Task to carry out
Among the lines below, copy exactly those from the one with "rev-vdW-DF2 run on" through the one with "HSE03 run on", counting both ends.

Given records
HSE06 ΔSCF on r2SCAN+rVV10 geometries predicts that an F atom (bonded to Al of the surface; one of 2 alike) of reacted SiF2 (split into Si (on O) and 2 × F (on Al)) on clean α-Al2O3(0001) surface (surface coverage 0.73 nm⁻²) (remark: not checked against measurements; other products may be lower) has a F 1s binding energy shift relative to F bonded to Si in gas-phase SiF2 of -4.30 eV.

r2SCAN ΔSCF on r2SCAN+rVV10 geometries predicts that an F atom (bonded to Si of the surface) of reacted F2 (split into F (on Si) and FHO (with OH from the slab, with no bond to the surface)) on α-cristobalite SiO2(101) with 4.9 single silanols per nm² (coverage 0.61 per nm²) (remark: not checked against measurements; other products may be lower) has a F 1s CLS vs. F-bonded F in gas-phase F2 of -4.31 eV, an initial-state contribution to the F 1s core-level shift relative to F bonded to F in gas-phase F2 of -2.87 eV and a core-hole relaxation part of ΔEB(F 1s) w.r.t. F bound to a neighbouring F in gas-phase F2 of -1.44 eV.

PBEsol ΔSCF on r2SCAN+rVV10 geometries gives an F atom (bonded to Hf of the surface; accepting an H bond from O) of reacted NF3 (split into FN (on O) and 2 × F (on Hf)) on hydroxylated monoclinic HfO2(-111) surface (2.3 terminal OH/nm², 2.3 bridging OH/nm²) (surface coverage 0.76 nm⁻²) (remark: not checked against measurements; other products may be lower) a F 1s binding energy shift relative to F bonded to N in gas-phase NF3 of -6.09 eV.

r2SCAN ΔSCF on r2SCAN+rVV10 geometries gives an F atom (in F2N; bonded to N; one of 2 alike) of reacted NF3 (split into F2N (on Si) and F (on Si)) on Si(111), with one H on each top Si atom (coverage 0.87 per nm²) (remark: not checked against measurements; other products may be lower; less sure, as electrons probably drifted into a level that the hole pulls down) a F 1s binding energy shift relative to F bonded to N in gas-phase NF3 of -4.30 eV and a F 1s final-state shift (screening part only) vs. N-bonded F in NF3(g) of -2.61 eV.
Simulation summary

When a substitutional cadmium impurity at the aluminum site in Ga3AlO6 [No. 146] (substituted fraction x = 1/4) is calculated with GGA-PBE (remark: doubtful), the total magnetic moment per cell is 1 μB.

When a (100)-cut slab of CoNiSi4 (~8 Å slab cut parallel to {110} of the cubic parent structure, with Pt occupying the outermost Co sites) is calculated with GGA-PBEsol, the work function is 4.87 eV.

First-principles data

rev-vdW-DF2 run on SnHfS3Se in Cm, sheet, 2-layer slab (remark: doubtful) finished: CBM depth below vacuum = 6.36 eV
HSE03 run on GeAsSe, gallium substituting for germanium (Ga_{Ge}) (site 2 of 2) in a sheet, 1 out of 8 finished: CBM depth below vacuum = 5.82 eV
DFT-PBE run on zinc-blende GaAs in F-43m, (110) surface, 6.1 Å film finished: CBM depth below vacuum = 4.66 eV; vs measured: electron affinity 4.07 eV (single crystal, (110) face, photoelectric threshold minus gap)
LAK run on Zn2BeS3 in P3m1, (11-20) slab, 3.7 Å thick film finished: CBM depth below vacuum = 2.69 eV
HSE06@PBE run on 3C-carborundum in F-43m, (110) slab, 9.2 Å layer with hydrogen surface passivation finished: CBM depth below vacuum = 2.70 eV
hybrid DFT (HSE06) run on zinc-blende GaP in F-43m, (110) surface, 7.8 Å film finished: CBM depth below vacuum = 3.85 eV; vs measured: electron affinity 3.74 eV ((110) face, photoemission ionisation energy less the band gap)
DFT-PBEsol run on zirconium oxide sulfide in P213, (001) slab, 11.4 Å thick film finished: CBM depth below vacuum = 2.86 eV
HSE06@PBE run on aluminum orthotantalate in C2/m, (100) slab, 5.8 Å thick film finished: CBM depth below vacuum = 2.59 eV
HSE06@PBE run on Al2GaSb2As in Imm2, (100) slab, 8.6 Å thick film finished: CBM depth below vacuum = 3.75 eV
HSE06@PBE run on scheelite-type zirconium(IV) silicate, (001) slab, 5.3 Å thick film finished: CBM depth below vacuum = 2.53 eV
optB88-vdW run on yttrium monoaluminate in R-3c, (11-20) slab, 10.5 Å thick film finished: CBM depth below vacuum = 2.51 eV
DFT-PBEsol run on Hf2S3Se, sheet finished: CBM depth below vacuum = 5.13 eV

Response to the task
rev-vdW-DF2 run on SnHfS3Se in Cm, sheet, 2-layer slab (remark: doubtful) finished: CBM depth below vacuum = 6.36 eV
HSE03 run on GeAsSe, gallium substituting for germanium (Ga_{Ge}) (site 2 of 2) in a sheet, 1 out of 8 finished: CBM depth below vacuum = 5.82 eV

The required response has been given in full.